Re: Local join instead of data exchange - co-located blocks

Lars Volker Wed, 30 May 2018 10:44:38 -0700

Hi Philipp,

The ScanRangeAssignment logfile entry gets printed by the scheduler in L918
in PrintAssignment(). For each host and each plan node it shows the scan
ranges assigned. per_node_scan_ranges is a per-host structure in that
assignment. When inspecting the full logs you should be able to correlate
those and there should not be a difference.


Next you should be able to see that both scan node children of the join
have scan ranges assigned to them. If that is not the case then the
scheduler might have made a wrong decision.

Once you get the assignments right, the join node should have data on both
sides, regardless of exchanges.

I hope this helps you track down the issues. It might help to make the logs
more readable by renaming the files. Currently it's hard to see what
belongs where.

Cheers, Lars

On Wed, May 23, 2018 at 6:25 AM, Philipp Krause <
philippkrause.m...@googlemail.com> wrote:

> Hi Lars,
> thanks for the clarification. I was looking for the single
> ScanRangeAssignments (node_id=0 & node_id=1) on each datanode. E.g. for
> datanode 6 the assignment looks as follows:
>
> ScanRangeAssignment: server=TNetworkAddress {
>   01: hostname (string) = "vm-cluster-node6",
>   02: port (i32) = 22000,
> }
> 17:53:33.602  INFO  cc:916
> node_id=0 ranges=TScanRangeParams {
>   01: scan_range (struct) = TScanRange {
>     01: hdfs_file_split (struct) = THdfsFileSplit {
>       01: file_name (string) = "164b134d9e26eb2c-
> 9c0a6dc800000003_1787762321_data.0.parq",
> ...
══════════
TASK DESCRIPTION: According to the email thread on local joins and co-located blocks, which function does the scheduler use to print the ScanRangeAssignment logfile entry? Please give only its name.

DATA SECTION:
══════════
BiHgO2Br (space group Pbcn)
functional: r2SCAN+D4
density: 8.53 g cm⁻³
energy relative to competing phases: 31 meV per atom

Br1 N1 Nb1 (space group Pmmn, orthorhombic)
functional: r2SCAN+rVV10
formation energy: -1.18 eV atom⁻¹

Ga3 Ir2 Mg3 (space group P6̄m2, hexagonal)
functional: DFT-PBE
V/N: 17.1 Å³ per atom

NaLi(BF4)2 (space group C2/m)
functional: r2SCAN0
V/N: 11.0 Å³ per atom

Be5 I10 Mg2 Se2 (space group P1, triclinic)
functional: DFT (r2SCAN)
density: 4.20 g cm⁻³
energy relative to competing phases: 65 meV per atom
cohesive energy: 2.94 eV atom⁻¹

Ta4Re3Si (space group I4/mcm)
functional: DFT (r2SCAN)
magnetic moment per atom: 0.00 μ_B/atom

Cl1 Cr2 S2 (space group Pnma, orthorhombic)
functional: DFT (r2SCAN)
density: 3.58 g cm⁻³
energy relative to competing phases: 37 meV per atom
cohesive energy: 3.93 eV atom⁻¹
Fermi-level density of states: 0.49 per eV per atom

As1 Ni1 Y1 (space group P6₃/mmc, hexagonal)
functional: DFT (r2SCAN)
density: 6.79 g cm⁻³
energy relative to competing phases: 39 meV per atom
cohesive energy: 5.05 eV atom⁻¹
Fermi-level density of states: 0.39 per eV per atom

Al2 Ni1 Sc1 (space group Cmcm, orthorhombic)
functional: DFT-PBE
V/N: 16.0 Å³ per atom

N1 Nb5 P3 (space group P6₃/mcm, hexagonal)
functional: DFT (r2SCAN)
density: 7.48 g cm⁻³
energy relative to competing phases: 167 meV per atom
cohesive energy: 6.17 eV atom⁻¹
Fermi-level density of states: 0.45 per eV per atom

CrVI2Cl2 (space group C2/c)
functional: r2SCAN+U+rVV10
magnetic moment per atom: 0.00 μ_B/atom

Be1 F5 Ni1 (space group P4/n, tetragonal)
functional: DFT (r2SCAN)
largest local moment: 0.77 μ_B
magnetisation μ_0M: 0.00 T

B5 Cr2 Eu1 Si1 (space group Imm2, orthorhombic)
functional: DFT-PBE
largest local moment: 6.46 μ_B
magnetisation μ_0M: 0.00 T
Fermi-level spin polarization magnitude: 0.0 %
lowest energy among non-FM spin configurations, referenced to FM: -7 meV per magnetic atom

Cs1 La1 Se4 Sn1 (space group P2₁, monoclinic)
functional: hybrid DFT (HSE06)
calculated lowest direct bandgap: 2.69 eV

O3 Rb3 Rh1 (space group Cmcm, orthorhombic)
functional: DFT (r2SCAN)
calculated band-gap energy: 1.11 eV

Cs1 F6 Hg2 K1 (space group P6₃/mmc, hexagonal)
functional: DFT (r2SCAN)
magnetic moment per atom: 0.00 μ_B/atom

Ge3 Ni2 Ta5 (space group C2/m, monoclinic)
functional: DFT (r2SCAN)
formation energy: -0.33 eV atom⁻¹

Ba1 S3 Sn1 (space group Pnma, orthorhombic)
functional: DFT (r2SCAN)
magnetic moment per atom: 0.00 μ_B/atom

Cu1 Ga1 Mn2 (space group P4/nmm, tetragonal)
functional: r2SCAN+rVV10
density: 7.50 g cm⁻³
cohesive energy: 3.69 eV atom⁻¹
Fermi-level density of states: 0.48 per eV per atom

Ce1 O6 Sr2 Zr1 (space group P2₁/c, monoclinic)
functional: r2SCAN+U
formation energy: -3.57 eV atom⁻¹

VOF (space group P42/m)
functional: DFT-PBE
V/N: 11.1 Å³ per atom

Ac1 La1 S3 (space group Pnma, orthorhombic)
functional: r2SCAN+rVV10
density: 5.83 g cm⁻³
energy relative to competing phases: -7 meV per atom
cohesive energy: 6.01 eV atom⁻¹

Be1 Hf1 (space group Pm3̄m, cubic)
functional: DFT-PBE
density: 10.23 g cm⁻³
cohesive energy: 5.15 eV atom⁻¹
Fermi-level density of states: 0.25 per eV per atom

K4ThO4 (space group C2/m)
functional: DFT (r2SCAN)
density: 4.00 g cm⁻³
energy relative to competing phases: 25 meV per atom
cohesive energy: 4.54 eV atom⁻¹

DFT results

| compound | method | remark | net spin moment [μ_B/atom] |
|---|---|---|---|
| pyrite-type CoSe2 | HSE06+D3 | D3 may have made this false | 0.3 |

DFT results

Compound & expt. & Functional & Volume [Å³/atom] \\
\hline
orthorhombic calcium zirconium oxide & volume = 12.87 Å³/atom (diffraction) & SevenNet-l3i5 (machine-learned potential) & 13 \\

Calculations on NbCdI4 [C2/m, #12] with rVV10 yield an average volume per atom of 35 Å^3/atom.
With LAK, we obtain for B19 TiPt [Pmma, #51] (uniaxial strain ε = +1.5% along [001]) an average volume per atom of 16 Å^3/atom. Measurements on unstrained TiPt (Pm-3m) find a volume of 16.26 Å³/atom (diffraction).
With rMS-RPBEl, we obtain for Heusler Co2MnGa [Fm-3m, #225] an average volume per atom of 11 Å^3/atom.
With SOGGA11, we obtain for CSi2 [I4_1/amd, #141] an average volume per atom of 13 Å^3/atom.
With TPSS, we obtain for Ba2TaS2Se2 [I4/mmm, #139] an average volume per atom of 27 Å^3/atom.
Calculations on NaInSnF6 [P312, #149] with r2SCAN meta-GGA yield an average volume per atom of 18 Å^3/atom.
Calculations on InAl4As4Sb [Imm2, #44] with PET-OMAD-S (machine-learned potential) yield an average volume per atom of 25 Å^3/atom.
With r2SCAN+rVV10, we obtain for Mg2Cu [P63/mmc] an average volume per atom of 17 Å^3/atom. When Mg2Cu (Fddd) is measured, the volume is 18.22 Å³/atom (diffraction).
Calculations on Mg4MoTeO10 [Amm2] with HSE06 hybrid DFT yield an average volume per atom of 12 Å^3/atom.
With DFT (PBEsol), we obtain for Ge2Si3 [R-3m] an average volume per atom of 21 Å^3/atom.
Calculations on RbLiCdS2 [I-4m2, #119] with r2SCAN meta-GGA yield an average volume per atom of 24 Å^3/atom.
Calculations on MgCN2 [R-3m] with vdW-DF yield an average volume per atom of 12 Å^3/atom.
══════════
EXERCISE RESPONSE: PrintAssignment()